Exercise text:
[ofa-general] [RFC] XRC -- make receiving XRC QP independent of any one user process

Tang, Changqing changquing.tang at hp.com
Wed Jan 2 07:26:55 PST 2008


This interface is OK for me.

Now, every rank on a node who wants to receive message from the same remote rank must
know the same receiving QP number, and register for receiving using this QP number.

If rank B does not register (receiving QP has been created by another rank A on the node),
and sender know B's SRQ number, if sender sends a message to B, can B still receive this
message ?   (I hope, no register, no receive)

I hope to know the opinion from other MPI team, or other XRC user.



--CQ



> -----Original Message-----
> From: Jack Morgenstein [mailto:jackm at dev.mellanox.co.il]
> Sent: Monday, December 31, 2007 5:40 AM
> To: pasha at mellanox.co.il
> Cc: ishai at mellanox.co.il; Gleb Natapov; Roland Dreier; Tang,
> Changqing; general at lists.openfabrics.org
> Subject: Re: [ofa-general] [RFC] XRC -- make receiving XRC QP
> independent of any one user process
>
> > Tang, Changqing wrote:
> > >         If I have a MPI server processes on a node, many
> other MPI
> > > client processes will dynamically connect/disconnect with the
> > > server. The server use same XRC domain.

What you should do: Using the email about the receiving XRC QP, explain in one to three sentences what a rank on a node must know and do under the interface, and what it needs this for.

Extracted data:
Task: estimate the PBEsol+DMFT result for RhMn2Ge in No. 123.
Answer: maximum long-time d-shell magnetic moment in the paramagnetic phase 3.391 μB and maximum instantaneous local moment of a d shell 3.584 μB

Q: What does DFT (LDA) give for Cd2PbSeTe2 in No. 8 (-0.75% uniaxial strain along [010])?
A: The volume is 34.1 Å³ per atom.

Ag1 K2 S3 Sb1 (P213, no. 198); hybrid DFT (HSE06); computed band gap: 3.0 eV
wurtzite BeTe (P63mc); G0W0 with spin-orbit coupling; computed band gap: 3.1 eV; vs experiment: BeTe (F-43m): band gap 2.8 eV (indirect)
KSnSbO3 (P213); HSE06 with spin-orbit coupling; computed band gap: 2.5 eV
Li2HgAl2S5 (Cm); hybrid DFT (HSE06); computed band gap: 3.4 eV
LaPaO4 (lanthanum protactinium oxide) (R-3m, no. 166); hybrid DFT (HSE06); computed band gap: 5.0 eV
monoclinic NbO(PO4); hybrid DFT (HSE06); computed band gap: 4.1 eV
Ba1 K1 O6 Sn1 Ta1 (F-43m, no. 216); hybrid DFT (HSE06); computed band gap: 5.3 eV
Ac2 S7 Si2 (Pc, no. 7); hybrid DFT (HSE06); computed band gap: 3.6 eV
RhV4S8 (P-1); DFT (r2SCAN); computed band gap: 0.0 eV
tetragonal PrVO4 (I41/amd, no. 141); DFT (r2SCAN) (remark: 4f levels left out); computed band gap: 3.4 eV; vs experiment: band gap 3.06 eV (optical absorption)
Be5 Sb2 Te4 (I41/amd, no. 141); DD-RSH-CAM with spin-orbit coupling; computed band gap: 1.5 eV
Ba26MgO27 (barium magnesium oxide) (R3m, no. 160); r2SCAN0; computed band gap: 4.4 eV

DFT results

crystal, case, theory, remark, average bond length d_avg of surface O coordinated to 3 metal atoms [Å], average Bader charge of 3-fold coordinated surface O [e]
unsupported (0001) slab of corundum-type α-Al2O3 (space group R-3c) containing 6 cation layers, "indices based on a 4.8 × 4.8 × 13.0 Å unit cell, bare surfaces", r2SCAN+rVV10, not checked against measurements, 1.79, -1.65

First-principles data

DFT-r2SCAN predicts that monoclinic Hf3Si3N8 in C2, No. 5 has an average distance from the Hf site to its 4 nearest neighbors of 2.073 angstrom.

DFT-PBE gives monoclinic Zr6HfGeO16 in C2, No. 5 an average distance from the Hf site to its 4 nearest neighbors of 2.010 angstrom.

DFT-PBEsol predicts that monoclinic HfSi2N4 in P21/m, No. 11 has an average distance from the Hf site to its 4 nearest neighbors of 2.034 angstrom.

DFT-PBEsol gives HfSi2O6 in C2 an average distance from the Hf site to its 4 nearest neighbors of 1.931 angstrom.

DFT-PBEsol predicts that monoclinic Ge2HfN4 in Cc, No. 9 has an average distance from the Hf site to its 4 nearest neighbors of 2.106 angstrom.

DFT-PBEsol predicts that monoclinic HfGe3Si2N8 in Pm, No. 6 has an average distance from the Hf site to its 4 nearest neighbors of 1.991 angstrom.

DFT-PBEsol gives monoclinic HfSi4Ge5 in Cm, No. 8 an average distance from the Hf site to its 4 nearest neighbors of 2.606 angstrom.

DFT-PBEsol gives monoclinic CHf2O6 in C2, No. 5 an average distance from the Hf site to its 4 nearest neighbors of 1.996 angstrom.

DFT-PBE gives SnHfSi2O8 in C2 an average distance from the Hf site to its 4 nearest neighbors of 1.934 angstrom.

DFT-PBEsol predicts that HfGe2SiO8 in C2 has an average distance from the Hf site to its 4 nearest neighbors of 1.936 angstrom.

DFT-PBEsol predicts that monoclinic GeHf2N4 in P21/m, No. 11 has an average distance from the Hf site to its 4 nearest neighbors of 2.053 angstrom.

DFT (LDA) predicts that Ge3Hf3N8 in Pm has an average distance from the Hf site to its 4 nearest neighbors of 2.005 angstrom.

{"formula": "SrCu2O2", "sg": "I41/amd", "case": "[110] axis strained uniaxially by -0.8%", "xc": "DFT-PBEsol", "lowest optical-branch frequency at the BZ center (negative for an imaginary mode) [cm-1]": 50.54, "orientationally averaged electronic relative permittivity εr,∞": 6.285, "directionally averaged long-wavelength refractive index": 2.507}
{"formula": "chalcopyrite MgSiN2", "case": "at a pressure of 5 GPa", "xc": "PET-MAD-S 1.6+D3(BJ) (machine-learned potential)", "lowest optical-branch frequency at the BZ center (negative for an imaginary mode) [cm-1]": 303.1, "average lattice thermal conductivity at 300 K [W/m·K]": 65.56, "κ_lat ⊥ c at 300 K [W/m·K]": 68.37, "phonon thermal conductivity along the c-axis at 300 K [W/m·K]": 59.95, "direction-averaged lattice contribution to the thermal conductivity at 300 K with every element isotopically pure [W/m·K]": 69.92, "measured": "MgSiN2 (Pna21) at ambient pressure: thermal conductivity 23 W/(m K) (ceramic, 300 K)"}
{"formula": "Co2AlSi", "sg": "Fm-3m", "case": "+0.8% biaxial strain in the (110) plane", "xc": "DFT (r2SCAN)", "lowest optical-branch frequency at the BZ center (negative for an imaginary mode) [cm-1]": 242.3}
{"formula": "BaSrCaFeO5", "sg": "Imm2", "case": "at a pressure of 8 GPa", "xc": "PET-OMat-S (machine-learned potential)", "lowest optical-branch frequency at the BZ center (negative for an imaginary mode) [cm-1]": 95.59}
DFT results

Q: What does r2SCAN give for the (110) surface of YCo3 (space group Cmcm)?
A: The E_vac − E_F is 3.18 eV.

Task: estimate the DD-r2SCANH result for monoclinic Al₂S₃ (space group Cc, No. 9).
Answer: theoretical bandgap 4.83 eV
Measurements on Al2S3 (P61) find a band gap of 4.1 eV.

Q: What does r2SCAN give for monoclinic YZr₄N₅ (space group C2/m, No. 12)?
A: The volumetric mass density is 6.97 g/cc, the energy relative to competing phases is 21 meV/atom, the crystal binding energy relative to isolated atoms is 7.02 eV atom⁻¹ and the density of states at the Fermi energy is 0.30 per eV per atom.

Q: What does r2SCAN give for the (121) surface of orthorhombic BaCu₂In₅ (space group Immm, No. 71)?
A: The E_vac − E_F is 3.69 eV.

Task: estimate the a fit to the RPA's screening (on r2SCAN's bands) result for wurtzite-stannite Cu₂CdGeS₄.
Answer: screening parameter μ 1.27 Å⁻¹

Task: estimate the r2SCAN+rVV10 result for tetragonal Zr₃In₂Al (space group P4/mmm, No. 123).
Answer: ΔH_f -0.46 eV atom⁻¹

Task: estimate the r2SCAN result for Sr3TcO6 (space group P21/c).
Answer: V/N 14.6 A^3/atom

Task: estimate the DD-r2SCANH with spin-orbit coupling result for rhombohedral Bi₂SnS₄ (space group R-3m, No. 166).
Answer: theoretical bandgap 0.63 eV
As measured, Bi2SnS4 (hexagonal) has a band gap of 0.54 eV.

Computed values

Experiment gives LaRbS2 (R-3m) a band gap of 3.84 eV (doped, band edge in photoluminescence excitation). According to PBE0, LaRbS2 (No. 166) has a calculated largest energy gap near the Fermi level of 4.381 eV and a calculated E_LUMO − E_HOMO of 4.381 eV.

Simulation summary

| Compound | Space group | Case | Method | Computed bandgap energy [eV] |
|---|---|---|---|---|
| MnOBr | - | 2D sheet | HSE06 | 0.0 |
| SnSiO<sub>4</sub> | P2<sub>1</sub>/c | - | HSE06@PBE | 3.8 |
| Al<sub>2</sub>B<sub>3</sub>N<sub>3</sub>P<sub>2</sub> | Cm | at 20 GPa | LAK | 0.9 |
| Li<sub>6</sub>SbBi | R-3m | - | GW (G₀W₀@PBE) | 1.1 |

DFT results

Within DFT-PBE, a 2D sheet of Mo3 S6 Se2 Ti1 (remark: doubtful) is found to have an E_vac − E_CBM of 5.75 eV.

Within hybrid DFT (HSE06), a 2D sheet of Hf1 S2 Se2 Sn1 (+6% in-plane biaxial strain) is found to have an E_vac − E_CBM of 6.34 eV.

Within DFT-PBEsol, a sheet of BiInBr6 (+2.4% biaxial strain in its plane) is found to have an E_vac − E_CBM of 4.23 eV.

A 2D sheet of S2 W1 (-1% in-plane biaxial strain) was studied in DFT-PBE, where its E_vac − E_CBM equals 3.68 eV.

DFT results

HfNb3C3N (P4/mmm) / DFT-r2SCAN / volume 11 Å³ per atom
GeTeO5 (C2/c) / DFT-r2SCAN / volume 13 Å³ per atom
Li2Si2O5 (P21/c) / DFT-r2SCAN / volume 11 Å³ per atom [experimental value: Li2Si2O5 (Ccc2): volume = 11.23 Å³/atom (293 K, diffraction)]
TaReN2 (P-6m2) / DFT-PBEsol / volume 10 Å³ per atom
CsRbInSb2 (Pnma) / r²SCAN+rVV10 / volume 43 Å³ per atom
LuCu2ScS4 (P3m1) / DFT-r2SCAN / volume 19 Å³ per atom
Cs2HfWB2O9 (C2221) / DFT-r2SCAN / volume 19 Å³ per atom
Mg7CrS8 (I4/mmm) / DFT-r2SCAN / volume 17 Å³ per atom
rVV10 run on monoclinic HfZr3Zn2In5 (No. 6) finished: calculated band gap = 0.0 eV
DFT-r2SCAN run on Mg10SeSTe8 (C222) finished: calculated band gap = 2.8 eV
HISS run on tetragonal Au2AgAl (No. 123), (110) facet, slab thickness = 4.4 Å finished: calculated band gap = 0.0 eV
HSE06+D3 run on tetragonal CaHI (calcium hydride iodide) (No. 129), freestanding sheet, thickness 1 layer finished: calculated band gap = 4.9 eV
HSE03 run on tetragonal TaZn (No. 129) finished: calculated band gap = 0.0 eV
vdW-DF2 run on orthorhombic Zr6RuPt2Si6 (No. 71) finished: calculated band gap = 0.0 eV
PBEsol+DMFT run on monoclinic Ni3AgSn2Sb (No. 8) finished: calculated band gap = 0.0 eV
DFT-r2SCAN run on cubic TaIrZn2 (No. 216), (110) facet, slab thickness = 13.1 Å finished: calculated band gap = 0.0 eV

Formula; Space group; Functional; Result
Ca5P3; Pnma, No. 62; r2SCAN+rVV10 shifted to the HSE06 gap; "computed absorption onset energy minus bandgap 0.17 eV; direct absorption edge (α = 10 μm⁻¹) 1.41 eV; linear absorption coefficient (direct transitions, 589 nm) 5.7 per μm; ideal solar cell efficiency η (thickness L = 0.5 μm, direct absorption) 25.1 %"
Sn4Pd3MgSr2; P-4m2, No. 115; DFT-r2SCAN; cell volume per atom 24.0 A^3/atom
InSb4Te7; P-3m1, No. 164; r2SCAN+rVV10; "Drude plasma energy ħΩ_p 1.44 eV; root-mean-square Fermi velocity 3.14 ×10⁵ m/s; ρ·λ 78.2 ×10⁻¹⁶ Ω m²; minimum plasma frequency 0.87 eV; maximum plasma frequency 1.66 eV; product of resistivity and electron mean free path along the most favourable axis 61.0 ×10⁻¹⁶ Ω m²"
Cd2SO6H2; C2/c, No. 15; DFT-r2SCAN; "elastic tensor component C44 29.9 GPa; elastic tensor component C55 24.6 GPa; elastic tensor component C66 24.4 GPa; elastic tensor component C15 7.3 GPa; elastic tensor component C25 -3.9 GPa; elastic tensor component C35 13.1 GPa"
K3Mg2NiF9; P-3m1; DFT-HSE06; computed E_g 6.61 eV
Nb10Ti; C2/m, No. 12; DFT-r2SCAN; "interband contribution to ε_2 at 3 eV 18; interband contribution to ε_2 at 5 eV 18"
Sr3BCNCl2; Pnma, No. 62; DFT-r2SCAN; "Pugh's ratio B/G 3.60; P-wave velocity V_P 4.37 km/s; shear sound velocity 1.97 km/s; average speed of sound 2.22 km/s; Debye temperature θ_D 237 K; minimal lattice thermal conductivity (k_min) 0.59 W m⁻¹ K⁻¹"
LaBaSi2; Cmcm, No. 63; DFT-r2SCAN; "mean atoms-in-molecules (AIM) basin volume for Ba 32.6 Å³; mean atoms-in-molecules (AIM) basin volume for La 28.6 Å³; mean atoms-in-molecules (AIM) basin volume for Si 28.6 Å³"
PbCdSe2O6; R-3, No. 148; DFT-r2SCAN; "energy above the ground-state hull 61 meV atom⁻¹; crystal binding energy relative to isolated atoms 3.66 eV atom⁻¹; theoretical density 6.17 g cm⁻³; formation energy E_f calculated with spin–orbit coupling (SOC) -1.018 eV atom⁻¹"
Ca3Ag2Br8; C2/m; r2SCAN+rVV10; "number of electrons in occupied 4d states per Ag atom 9.9; silver 4d band centre (filled states only, valence band top at zero) -1.78 eV; number of electrons in occupied 4p states per Br atom 5.7; bromine 4p band centre (filled states only, valence band top at zero) -1.70 eV"
Nb6Pd5Au; Immm; DFT-r2SCAN; "mean Bader charge on niobium atoms 0.91 e; mean Bader charge on palladium atoms -0.86 e; mean Bader charge on gold atoms -1.12 e"
AlGa; P-1, No. 2; DFT-r2SCAN; "shear modulus 14.3 GPa; elastic modulus (E) 40.4 GPa; Poisson's ratio ν 0.41; theoretical density 4.84 g cm⁻³; modulus of hydrostatic compression 73.5 GPa; Ranganathan–Ostoja-Starzewski anisotropy index 0.47"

First-principles data

Compound  Space group  Functional  Remark  Volume [Å³/atom]
zinc manganese antimonide ZnMnSb$_2$  P4/nmm, no. 129  GGA-PBEsol  not the ground state  20.5
ordered Ta$_{0.5}$Nb$_{0.5}$C  P$\bar{6}$m2, no. 187  GGA-PBE  -  11.2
Calculated properties

A free-standing 1.86 nm thick (111) film of Cu (Fm-3m) (9 atomic layers, with 9 F atoms/nm² adsorbed in an ordered layer on the top face) was studied in r2SCAN (remark: this method missed its lab check on elements' work functions), where its mean work function φ (upper and lower surfaces) equals 5.74 eV.
An unsupported nanowire of diameter 0.63 nm with its axis along [110], made of Ta (Im3̄m) (8 atoms per repeat) was studied in r2SCAN (remark: this method missed its lab check on elements' work functions; magnetic here, unlike the bulk, perhaps spuriously), where its electron work function equals 3.74 eV.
Calculated properties

[r²SCAN] tetragonal zirconium monotelluride (I41md): a-axis lattice constant = 3.830 angstrom, c-axis lattice parameter = 13.27 angstrom, density ρ = 7.467 g/cc, average nearest-neighbour interatomic distance = 2.925 angstrom, shortest distance between zirconium and a neighbouring atom = 2.925 angstrom
[HISS] monoclinic V8CrMo (C2/m), at the lattice parameters of TaV8Mo: density of states N(E) averaged over approximately E_F ± 0.2 eV = 0.974 states/eV per atom
[r²SCAN] tetragonal Zr2CrAg (P4/mmm), -2% (001) biaxial strain (remark: doubtful): elastic strain energy = 5.306 meV atom⁻¹
[PBEsol] cubic Pu4As3P (Pm-3m), +0.5% (001) biaxial strain: net magnetic moment μ = 2.49 μB/atom
[vdW-DF-cx] Ti3Ru2Al (P4/mmm): density of states N(E) averaged over approximately E_F ± 0.2 eV = 0.744 states/eV per atom
[HSE06] tetragonal MnRu3Ga4 (P4/mmm) (remark: doubtful): E_f = -0.40 eV atom⁻¹
[LDA] monoclinic Ge2BiIn3Te8 (Pm): density of states N(E) averaged over approximately E_F ± 0.4 eV = 0.270 states/eV per atom
[HSE06+D3] monoclinic C2H5F6N2Bi (P21/c): calculated direct band gap = 4.665 eV
[PBEsol] cubic FeW3 (Fm-3m): a-axis lattice constant = 6.160 angstrom, density ρ = 17.26 g/cc, average nearest-neighbour interatomic distance = 2.667 angstrom
[SevenNet-l3i5 (machine-learned potential)] tetragonal Sn4HgSeTe4 (I4mm), +3% shear, axes [110] and [001]: elastic strain energy = -0.705 meV atom⁻¹, shearing stress = 0.178 GPa
[GW (G₀W₀@r²SCAN)] monoclinic C10H10Br6IN2P (C2/m), at p = 2 GPa: calculated bandgap = 2.41 eV
[PBEsol] cubic Mg2RuH6 (Fm-3m), +1% strain applied along the [111] axis: elastic strain energy = 0.188 meV atom⁻¹, stress along the uniaxial loading direction (positive for tension) = 1.347 GPa
[PBEsol] tetragonal PdCu8 (I4/mmm), +1.2% strain applied along the [001] axis: elastic strain energy = 0.398 meV atom⁻¹, stress along the uniaxial loading direction (positive for tension) = 1.087 GPa
[PBEsol+DMFT] tetragonal Mo4AlSn (I422): largest persistent d-electron local moment in the paramagnet = 0.155 μ_B, maximum instantaneous local moment of a d shell = 1.791 μ_B, mass enhancement m*/m = 1.151
[r²SCAN+rVV10] monoclinic C2H12Ga2N2 (P21/c): average electron effective mass = 1.00 m_0
[r²SCAN+rVV10] orthorhombic PbNb6O16 (Amm2): E_f = -2.80 eV atom⁻¹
- Tl$_2$Cu$_2$SnTe$_4$ (space group #42): DFT (r2SCAN) (remark: no self-trapped carrier was found) energy gain upon hole self-trapping 0.00 eV
- Pd$_{13}$B$_2$ (space group #2), (03$\bar{2}$) facet: RPBE E$_{surf}$ 1.3 J/m2
- SrCu$_2$Al$_3$ (space group #191), (0001) facet: DFT (r2SCAN) (remark: on the SrCu2 side of (0001), O next to Sr, H to Cu and Sr) E$_a$(H$_2$O* dissociation, r2SCAN) 0.52 eV, energy of the H$_2$O dissociation transition state with the r2SCAN functional -0.183 eV
- Sc2HfN3 (space group Immm), (103) surface: DFT (r2SCAN) electron work function 2.0 eV
- Cd$_2$Ge$_2$SbAs$_3$ (space group #5): r²SCAN+rVV10 calculated band gap 0.0 eV
- B-Ta2O5 (space group C2/c): r²SCAN+rVV10 shear modulus of elasticity 79 GPa, tensile modulus 199 GPa; vs experiment: Ta2O5 (phase not stated): shear modulus 58 GPa (effective C44 of textured sputtered film, surface acoustic waves), Young's modulus 119 GPa (film, e-beam deposited on Co-Cr substrate)
- Fe$_7$Ni$_5$ (space group #123): DFT (r2SCAN) magnetic moment 1.9 μB/atom
- Zr$_3$AlC (space group #63), (010) facet, slab: large: BEEF-vdW, on RPBE's structures BEEF-vdW adsorption energy of N$_2$ -2.45 eV
- Cu$_9$Al$_{27}$As$_{18}$TeSe$_{17}$ (space group #25): r²SCANh calculated band gap 1.9 eV
- NaLiBi (space group #59): r²SCAN+rVV10 magnetic moment 0.0 μB/atom
- S12A7 (Sr$_{12}$Al$_{14}$O$_{33}$) (space group #82), H at an interstitial site ($\mathrm{H_{i}}$): the study of a defect (r²SCAN, against HSE06's band edges) mid-gap defect formation energy in the most favourable chemical-potential limit -1.11 eV
- Pd$_3$Al$_2$ (space group #139), (110) facet: DFT (r2SCAN) electron work function 4.8 eV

Computed values

[PBEsol+D3(BJ)-ATM] CuAl in P-6m2, #187, (0001) biaxial strain, ε∥ = +2.4%, ε⊥ = 0 (remark: without LO-TO splitting): highest phonon wavenumber at q = 0 (without LO–TO splitting) = 312 cm-1
[PET-OMat-S+D3(BJ) (machine-learned potential)] MoWS2Se2 in P-6m2, #187, (0001) biaxial strain, ε∥ = +3%, ε⊥ = 0 (remark: without LO-TO splitting): highest phonon wavenumber at q = 0 (without LO–TO splitting) = 438 cm-1
[PBEsol] AgAlTe2 in P-3m1, -1.5% biaxial strain in the (0001) plane (remark: without LO-TO splitting): highest phonon wavenumber at q = 0 (without LO–TO splitting) = 282 cm-1
[vdW-DF-cx] RbCsFCl in P4mm, #99 (remark: without LO-TO splitting): highest phonon wavenumber at q = 0 (without LO–TO splitting) = 173 cm-1
[GFN1-xTB (tight binding)] CuPt-ordered InGaP2 in R3m, at 1.5 GPa (remark: without LO-TO splitting): highest phonon wavenumber at q = 0 (without LO–TO splitting) = 354 cm-1; vs measured: InGaP2 (alloy, F-43m) at ambient pressure: highest zone-centre phonon = 372 cm⁻¹ (infrared transmission)
[PET-OMAD-S (machine-learned potential)] ZnMgO2 in Cmmm, #65, -1.6% (001) biaxial strain (remark: without LO-TO splitting): highest phonon wavenumber at q = 0 (without LO–TO splitting) = 603 cm-1
[PET-OMat-S (machine-learned potential)] GaP, +1% axial strain in the [110] direction (remark: without LO-TO splitting): highest phonon wavenumber at q = 0 (without LO–TO splitting) = 345 cm-1; vs measured: unstrained GaP (zinc blende, F-43m): highest zone-centre phonon = 367 cm⁻¹ (Raman spectroscopy)
[PBE] PbGeMoO6 in P312, #149 (remark: without LO-TO splitting): highest phonon wavenumber at q = 0 (without LO–TO splitting) = 721 cm-1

Answer for this exercise: A rank must know the same receiving QP number as the other ranks on the node that want messages from the same remote rank, and it must register for receiving using that number. It needs this in order to receive messages from that remote rank.